What you are asked to do | Somewhere below, one line contains "O -14.56 2.01 -17.584" and a later line contains "O -5.334 2.095 -14.197". Output those two lines and everything between them exactly, and nothing else.

□ □ □ □

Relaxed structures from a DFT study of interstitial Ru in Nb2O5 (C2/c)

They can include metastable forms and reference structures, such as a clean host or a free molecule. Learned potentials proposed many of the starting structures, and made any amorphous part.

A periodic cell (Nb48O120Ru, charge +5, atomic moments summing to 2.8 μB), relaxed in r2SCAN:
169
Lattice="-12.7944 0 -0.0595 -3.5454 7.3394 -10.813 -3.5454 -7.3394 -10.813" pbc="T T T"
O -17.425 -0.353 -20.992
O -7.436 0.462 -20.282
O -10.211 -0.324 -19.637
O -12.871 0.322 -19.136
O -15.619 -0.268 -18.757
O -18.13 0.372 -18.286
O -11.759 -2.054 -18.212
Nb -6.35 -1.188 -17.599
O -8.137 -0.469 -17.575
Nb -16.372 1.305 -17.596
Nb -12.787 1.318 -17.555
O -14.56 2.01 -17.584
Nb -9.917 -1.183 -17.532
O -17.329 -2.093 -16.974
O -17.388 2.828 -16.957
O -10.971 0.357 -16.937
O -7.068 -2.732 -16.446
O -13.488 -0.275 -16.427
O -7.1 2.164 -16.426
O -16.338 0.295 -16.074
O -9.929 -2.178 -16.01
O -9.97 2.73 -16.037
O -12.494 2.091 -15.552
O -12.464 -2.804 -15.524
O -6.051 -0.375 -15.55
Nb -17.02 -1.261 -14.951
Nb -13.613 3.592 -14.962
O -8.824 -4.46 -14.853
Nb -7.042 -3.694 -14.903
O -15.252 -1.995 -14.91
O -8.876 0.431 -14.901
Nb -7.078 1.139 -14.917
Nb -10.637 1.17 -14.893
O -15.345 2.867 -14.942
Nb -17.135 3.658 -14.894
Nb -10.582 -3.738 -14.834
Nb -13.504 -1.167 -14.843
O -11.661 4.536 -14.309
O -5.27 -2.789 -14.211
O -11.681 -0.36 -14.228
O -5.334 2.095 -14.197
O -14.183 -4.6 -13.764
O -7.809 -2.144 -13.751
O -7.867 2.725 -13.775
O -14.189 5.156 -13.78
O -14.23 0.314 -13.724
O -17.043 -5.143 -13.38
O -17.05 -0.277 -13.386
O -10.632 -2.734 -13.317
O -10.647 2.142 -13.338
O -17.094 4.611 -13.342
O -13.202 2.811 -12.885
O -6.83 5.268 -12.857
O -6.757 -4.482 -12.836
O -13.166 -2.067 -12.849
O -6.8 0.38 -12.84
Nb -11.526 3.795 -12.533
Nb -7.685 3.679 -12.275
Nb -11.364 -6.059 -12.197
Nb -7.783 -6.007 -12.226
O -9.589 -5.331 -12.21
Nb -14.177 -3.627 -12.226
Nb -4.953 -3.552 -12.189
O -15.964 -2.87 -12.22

□ □ □ □

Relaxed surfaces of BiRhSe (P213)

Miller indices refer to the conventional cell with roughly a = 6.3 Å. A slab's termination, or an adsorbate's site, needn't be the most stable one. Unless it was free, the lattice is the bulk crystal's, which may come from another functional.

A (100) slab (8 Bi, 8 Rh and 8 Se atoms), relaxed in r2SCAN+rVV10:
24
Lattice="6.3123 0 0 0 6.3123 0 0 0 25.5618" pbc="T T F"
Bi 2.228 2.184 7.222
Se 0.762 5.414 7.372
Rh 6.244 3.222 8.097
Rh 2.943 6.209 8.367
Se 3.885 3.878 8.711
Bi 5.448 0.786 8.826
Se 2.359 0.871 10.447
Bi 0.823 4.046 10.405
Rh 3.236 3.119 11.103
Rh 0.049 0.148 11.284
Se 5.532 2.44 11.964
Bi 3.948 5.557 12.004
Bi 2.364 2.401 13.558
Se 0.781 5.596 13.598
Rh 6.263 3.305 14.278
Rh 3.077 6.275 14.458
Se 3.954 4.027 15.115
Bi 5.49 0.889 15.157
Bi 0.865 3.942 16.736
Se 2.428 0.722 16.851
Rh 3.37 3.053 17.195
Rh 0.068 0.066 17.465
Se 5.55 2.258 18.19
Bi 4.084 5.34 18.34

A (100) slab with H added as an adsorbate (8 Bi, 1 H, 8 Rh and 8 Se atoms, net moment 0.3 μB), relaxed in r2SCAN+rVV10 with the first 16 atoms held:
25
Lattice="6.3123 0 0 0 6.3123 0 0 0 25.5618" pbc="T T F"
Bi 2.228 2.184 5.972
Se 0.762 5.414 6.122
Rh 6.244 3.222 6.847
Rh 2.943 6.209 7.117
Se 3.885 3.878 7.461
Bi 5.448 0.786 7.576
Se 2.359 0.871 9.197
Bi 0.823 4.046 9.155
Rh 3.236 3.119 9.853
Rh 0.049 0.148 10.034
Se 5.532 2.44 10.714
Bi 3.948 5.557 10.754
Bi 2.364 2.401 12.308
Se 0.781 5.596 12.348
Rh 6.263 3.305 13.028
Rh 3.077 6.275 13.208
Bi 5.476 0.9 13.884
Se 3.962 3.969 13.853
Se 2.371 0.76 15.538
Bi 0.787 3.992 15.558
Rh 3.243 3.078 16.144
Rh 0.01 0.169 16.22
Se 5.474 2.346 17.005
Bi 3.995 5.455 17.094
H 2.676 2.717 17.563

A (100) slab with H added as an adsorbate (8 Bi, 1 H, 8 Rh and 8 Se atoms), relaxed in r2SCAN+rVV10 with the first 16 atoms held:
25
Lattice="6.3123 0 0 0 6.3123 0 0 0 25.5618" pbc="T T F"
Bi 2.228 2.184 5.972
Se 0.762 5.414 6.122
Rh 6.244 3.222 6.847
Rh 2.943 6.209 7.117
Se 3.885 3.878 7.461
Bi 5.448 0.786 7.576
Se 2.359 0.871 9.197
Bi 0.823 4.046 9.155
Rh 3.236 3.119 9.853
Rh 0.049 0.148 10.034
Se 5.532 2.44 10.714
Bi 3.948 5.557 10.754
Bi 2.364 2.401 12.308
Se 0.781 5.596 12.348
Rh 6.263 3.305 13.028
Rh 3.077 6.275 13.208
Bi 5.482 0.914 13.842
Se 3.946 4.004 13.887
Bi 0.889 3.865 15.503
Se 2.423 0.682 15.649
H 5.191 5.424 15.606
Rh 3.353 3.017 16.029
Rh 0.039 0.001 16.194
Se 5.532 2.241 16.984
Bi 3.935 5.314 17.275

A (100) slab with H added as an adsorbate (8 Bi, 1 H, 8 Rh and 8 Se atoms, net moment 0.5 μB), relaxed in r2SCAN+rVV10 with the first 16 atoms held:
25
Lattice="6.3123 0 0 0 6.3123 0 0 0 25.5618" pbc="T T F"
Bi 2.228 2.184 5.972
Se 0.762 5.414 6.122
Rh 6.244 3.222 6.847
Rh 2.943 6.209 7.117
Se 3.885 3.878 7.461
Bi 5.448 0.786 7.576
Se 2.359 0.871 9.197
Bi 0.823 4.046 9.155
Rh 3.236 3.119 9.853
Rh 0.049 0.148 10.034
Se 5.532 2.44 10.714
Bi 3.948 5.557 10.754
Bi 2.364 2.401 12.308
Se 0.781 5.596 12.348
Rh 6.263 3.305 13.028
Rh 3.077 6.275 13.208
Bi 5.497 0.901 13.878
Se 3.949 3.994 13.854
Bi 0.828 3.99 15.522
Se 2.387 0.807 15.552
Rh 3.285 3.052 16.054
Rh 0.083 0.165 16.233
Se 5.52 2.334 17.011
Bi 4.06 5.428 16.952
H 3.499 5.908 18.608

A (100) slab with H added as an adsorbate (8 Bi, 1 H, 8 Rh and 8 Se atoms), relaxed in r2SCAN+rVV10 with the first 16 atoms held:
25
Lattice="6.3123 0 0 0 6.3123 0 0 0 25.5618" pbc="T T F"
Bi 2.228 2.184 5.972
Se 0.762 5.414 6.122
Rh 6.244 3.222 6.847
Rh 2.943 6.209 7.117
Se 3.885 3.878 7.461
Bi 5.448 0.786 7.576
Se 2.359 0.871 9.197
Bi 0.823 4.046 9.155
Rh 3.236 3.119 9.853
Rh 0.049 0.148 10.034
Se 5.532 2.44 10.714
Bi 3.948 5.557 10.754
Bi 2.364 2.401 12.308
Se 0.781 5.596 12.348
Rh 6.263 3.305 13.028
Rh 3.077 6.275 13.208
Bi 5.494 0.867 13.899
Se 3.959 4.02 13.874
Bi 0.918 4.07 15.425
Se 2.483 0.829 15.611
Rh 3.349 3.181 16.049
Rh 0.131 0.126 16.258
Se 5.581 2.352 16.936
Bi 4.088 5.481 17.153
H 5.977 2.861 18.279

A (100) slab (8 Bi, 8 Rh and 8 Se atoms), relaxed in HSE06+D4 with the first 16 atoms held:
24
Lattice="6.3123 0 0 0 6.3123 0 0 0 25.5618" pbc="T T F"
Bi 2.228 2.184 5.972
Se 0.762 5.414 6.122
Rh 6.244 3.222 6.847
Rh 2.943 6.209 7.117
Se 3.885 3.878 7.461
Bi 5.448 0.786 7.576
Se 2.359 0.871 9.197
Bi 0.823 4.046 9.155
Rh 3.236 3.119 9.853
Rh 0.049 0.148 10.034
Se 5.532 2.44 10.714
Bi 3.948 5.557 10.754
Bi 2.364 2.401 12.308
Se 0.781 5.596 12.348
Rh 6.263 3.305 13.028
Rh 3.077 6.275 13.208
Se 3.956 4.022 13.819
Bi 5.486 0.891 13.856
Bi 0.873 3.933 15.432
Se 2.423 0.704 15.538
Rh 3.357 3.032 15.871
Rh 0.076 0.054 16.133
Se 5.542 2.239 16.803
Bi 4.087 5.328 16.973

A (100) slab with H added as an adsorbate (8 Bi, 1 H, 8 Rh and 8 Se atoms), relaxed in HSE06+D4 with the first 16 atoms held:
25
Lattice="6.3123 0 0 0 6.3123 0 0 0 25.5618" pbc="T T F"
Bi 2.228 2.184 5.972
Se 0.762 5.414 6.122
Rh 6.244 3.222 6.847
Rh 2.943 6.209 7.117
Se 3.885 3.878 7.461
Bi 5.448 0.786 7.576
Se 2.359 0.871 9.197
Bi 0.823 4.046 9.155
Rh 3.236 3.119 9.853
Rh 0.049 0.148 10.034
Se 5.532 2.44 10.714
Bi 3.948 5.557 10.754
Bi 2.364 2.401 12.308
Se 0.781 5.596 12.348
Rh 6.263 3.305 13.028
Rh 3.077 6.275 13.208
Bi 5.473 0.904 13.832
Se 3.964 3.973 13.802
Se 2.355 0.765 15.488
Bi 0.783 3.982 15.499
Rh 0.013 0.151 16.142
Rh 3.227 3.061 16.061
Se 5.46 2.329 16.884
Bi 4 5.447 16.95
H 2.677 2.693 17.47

□ □ □ □

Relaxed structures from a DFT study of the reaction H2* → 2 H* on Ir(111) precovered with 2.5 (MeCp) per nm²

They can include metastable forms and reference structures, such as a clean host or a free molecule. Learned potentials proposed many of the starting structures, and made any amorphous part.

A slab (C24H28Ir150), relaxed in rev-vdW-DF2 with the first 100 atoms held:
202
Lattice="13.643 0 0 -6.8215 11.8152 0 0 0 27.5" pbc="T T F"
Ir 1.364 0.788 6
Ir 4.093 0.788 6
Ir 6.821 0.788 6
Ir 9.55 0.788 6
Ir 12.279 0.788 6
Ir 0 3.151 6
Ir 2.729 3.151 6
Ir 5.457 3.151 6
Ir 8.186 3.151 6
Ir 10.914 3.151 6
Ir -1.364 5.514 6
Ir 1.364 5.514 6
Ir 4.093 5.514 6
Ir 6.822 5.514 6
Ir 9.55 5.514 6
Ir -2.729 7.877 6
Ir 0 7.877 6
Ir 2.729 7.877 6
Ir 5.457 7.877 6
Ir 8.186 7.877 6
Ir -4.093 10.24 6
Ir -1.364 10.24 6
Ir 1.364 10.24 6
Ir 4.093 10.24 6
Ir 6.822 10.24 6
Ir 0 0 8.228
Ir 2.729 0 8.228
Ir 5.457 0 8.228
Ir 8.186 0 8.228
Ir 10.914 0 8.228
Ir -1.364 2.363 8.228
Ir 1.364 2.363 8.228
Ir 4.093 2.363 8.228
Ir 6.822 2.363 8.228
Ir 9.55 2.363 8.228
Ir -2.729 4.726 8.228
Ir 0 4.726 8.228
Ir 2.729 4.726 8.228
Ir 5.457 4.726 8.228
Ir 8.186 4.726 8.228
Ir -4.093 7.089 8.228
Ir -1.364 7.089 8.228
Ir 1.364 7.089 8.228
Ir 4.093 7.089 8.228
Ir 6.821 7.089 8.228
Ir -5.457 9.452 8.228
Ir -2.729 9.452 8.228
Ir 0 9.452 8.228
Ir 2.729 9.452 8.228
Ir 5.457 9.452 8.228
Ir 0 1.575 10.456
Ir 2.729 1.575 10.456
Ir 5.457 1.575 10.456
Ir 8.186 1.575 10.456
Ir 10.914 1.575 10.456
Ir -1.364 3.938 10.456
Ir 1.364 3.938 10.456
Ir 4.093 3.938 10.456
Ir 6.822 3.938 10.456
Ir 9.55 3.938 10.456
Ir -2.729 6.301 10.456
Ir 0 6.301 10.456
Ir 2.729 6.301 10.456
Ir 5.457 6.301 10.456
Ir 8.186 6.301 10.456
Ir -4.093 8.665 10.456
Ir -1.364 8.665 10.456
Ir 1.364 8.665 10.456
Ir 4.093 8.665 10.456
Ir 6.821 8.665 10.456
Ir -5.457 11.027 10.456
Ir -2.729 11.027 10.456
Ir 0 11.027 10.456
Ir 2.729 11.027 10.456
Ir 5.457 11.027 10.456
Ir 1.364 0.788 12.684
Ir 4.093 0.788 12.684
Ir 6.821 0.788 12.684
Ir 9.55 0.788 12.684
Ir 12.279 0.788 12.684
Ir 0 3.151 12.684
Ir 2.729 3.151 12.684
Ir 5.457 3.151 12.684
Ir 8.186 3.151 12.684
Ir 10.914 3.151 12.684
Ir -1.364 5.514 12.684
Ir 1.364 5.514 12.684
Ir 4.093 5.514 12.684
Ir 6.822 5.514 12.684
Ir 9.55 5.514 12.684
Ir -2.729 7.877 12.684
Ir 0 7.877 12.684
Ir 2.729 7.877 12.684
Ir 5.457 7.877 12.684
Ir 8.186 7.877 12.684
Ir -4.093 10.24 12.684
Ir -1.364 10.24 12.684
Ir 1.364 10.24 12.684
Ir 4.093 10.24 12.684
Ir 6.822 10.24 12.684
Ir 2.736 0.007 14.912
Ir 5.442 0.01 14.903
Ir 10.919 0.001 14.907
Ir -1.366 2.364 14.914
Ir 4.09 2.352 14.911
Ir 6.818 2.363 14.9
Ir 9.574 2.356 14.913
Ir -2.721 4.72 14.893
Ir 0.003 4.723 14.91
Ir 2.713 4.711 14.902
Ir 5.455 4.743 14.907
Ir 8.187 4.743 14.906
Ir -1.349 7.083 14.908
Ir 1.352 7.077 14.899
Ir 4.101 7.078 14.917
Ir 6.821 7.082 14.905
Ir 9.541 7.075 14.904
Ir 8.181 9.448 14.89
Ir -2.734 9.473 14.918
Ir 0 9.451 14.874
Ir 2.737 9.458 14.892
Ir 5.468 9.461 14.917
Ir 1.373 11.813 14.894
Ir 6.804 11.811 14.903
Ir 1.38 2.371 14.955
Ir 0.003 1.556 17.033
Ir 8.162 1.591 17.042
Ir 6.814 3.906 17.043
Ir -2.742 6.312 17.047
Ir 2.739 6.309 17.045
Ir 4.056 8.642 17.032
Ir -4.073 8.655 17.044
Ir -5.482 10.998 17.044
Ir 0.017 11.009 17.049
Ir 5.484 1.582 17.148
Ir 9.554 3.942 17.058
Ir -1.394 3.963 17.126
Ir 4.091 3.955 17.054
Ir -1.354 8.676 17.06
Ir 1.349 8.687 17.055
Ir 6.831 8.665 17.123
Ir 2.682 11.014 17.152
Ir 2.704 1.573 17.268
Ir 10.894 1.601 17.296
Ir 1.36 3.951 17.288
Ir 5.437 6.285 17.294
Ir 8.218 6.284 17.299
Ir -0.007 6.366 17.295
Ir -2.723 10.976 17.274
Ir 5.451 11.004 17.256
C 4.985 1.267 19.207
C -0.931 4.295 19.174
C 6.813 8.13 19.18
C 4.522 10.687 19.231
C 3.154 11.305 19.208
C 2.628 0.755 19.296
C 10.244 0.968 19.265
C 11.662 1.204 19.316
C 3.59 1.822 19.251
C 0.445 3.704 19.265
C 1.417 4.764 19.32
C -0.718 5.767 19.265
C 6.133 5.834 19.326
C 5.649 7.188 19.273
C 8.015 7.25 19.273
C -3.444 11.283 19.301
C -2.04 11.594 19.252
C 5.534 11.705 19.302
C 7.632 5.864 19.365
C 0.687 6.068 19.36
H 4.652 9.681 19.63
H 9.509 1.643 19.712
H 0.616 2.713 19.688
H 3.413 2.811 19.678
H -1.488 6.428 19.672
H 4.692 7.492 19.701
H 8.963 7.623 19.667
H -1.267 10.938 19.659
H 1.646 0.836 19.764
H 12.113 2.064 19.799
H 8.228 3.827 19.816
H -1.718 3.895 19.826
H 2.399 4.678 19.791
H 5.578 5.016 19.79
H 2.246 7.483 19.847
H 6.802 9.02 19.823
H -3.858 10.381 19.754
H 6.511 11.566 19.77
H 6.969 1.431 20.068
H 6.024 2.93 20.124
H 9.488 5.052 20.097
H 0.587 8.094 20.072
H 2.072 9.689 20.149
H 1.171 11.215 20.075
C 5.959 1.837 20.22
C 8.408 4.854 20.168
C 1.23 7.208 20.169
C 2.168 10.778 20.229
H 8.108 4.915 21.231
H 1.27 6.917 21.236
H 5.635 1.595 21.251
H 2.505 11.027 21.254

□ □ □ □

Answer for the task |
O -14.56 2.01 -17.584
Nb -9.917 -1.183 -17.532
O -17.329 -2.093 -16.974
O -17.388 2.828 -16.957
O -10.971 0.357 -16.937
O -7.068 -2.732 -16.446
O -13.488 -0.275 -16.427
O -7.1 2.164 -16.426
O -16.338 0.295 -16.074
O -9.929 -2.178 -16.01
O -9.97 2.73 -16.037
O -12.494 2.091 -15.552
O -12.464 -2.804 -15.524
O -6.051 -0.375 -15.55
Nb -17.02 -1.261 -14.951
Nb -13.613 3.592 -14.962
O -8.824 -4.46 -14.853
Nb -7.042 -3.694 -14.903
O -15.252 -1.995 -14.91
O -8.876 0.431 -14.901
Nb -7.078 1.139 -14.917
Nb -10.637 1.17 -14.893
O -15.345 2.867 -14.942
Nb -17.135 3.658 -14.894
Nb -10.582 -3.738 -14.834
Nb -13.504 -1.167 -14.843
O -11.661 4.536 -14.309
O -5.27 -2.789 -14.211
O -11.681 -0.36 -14.228
O -5.334 2.095 -14.197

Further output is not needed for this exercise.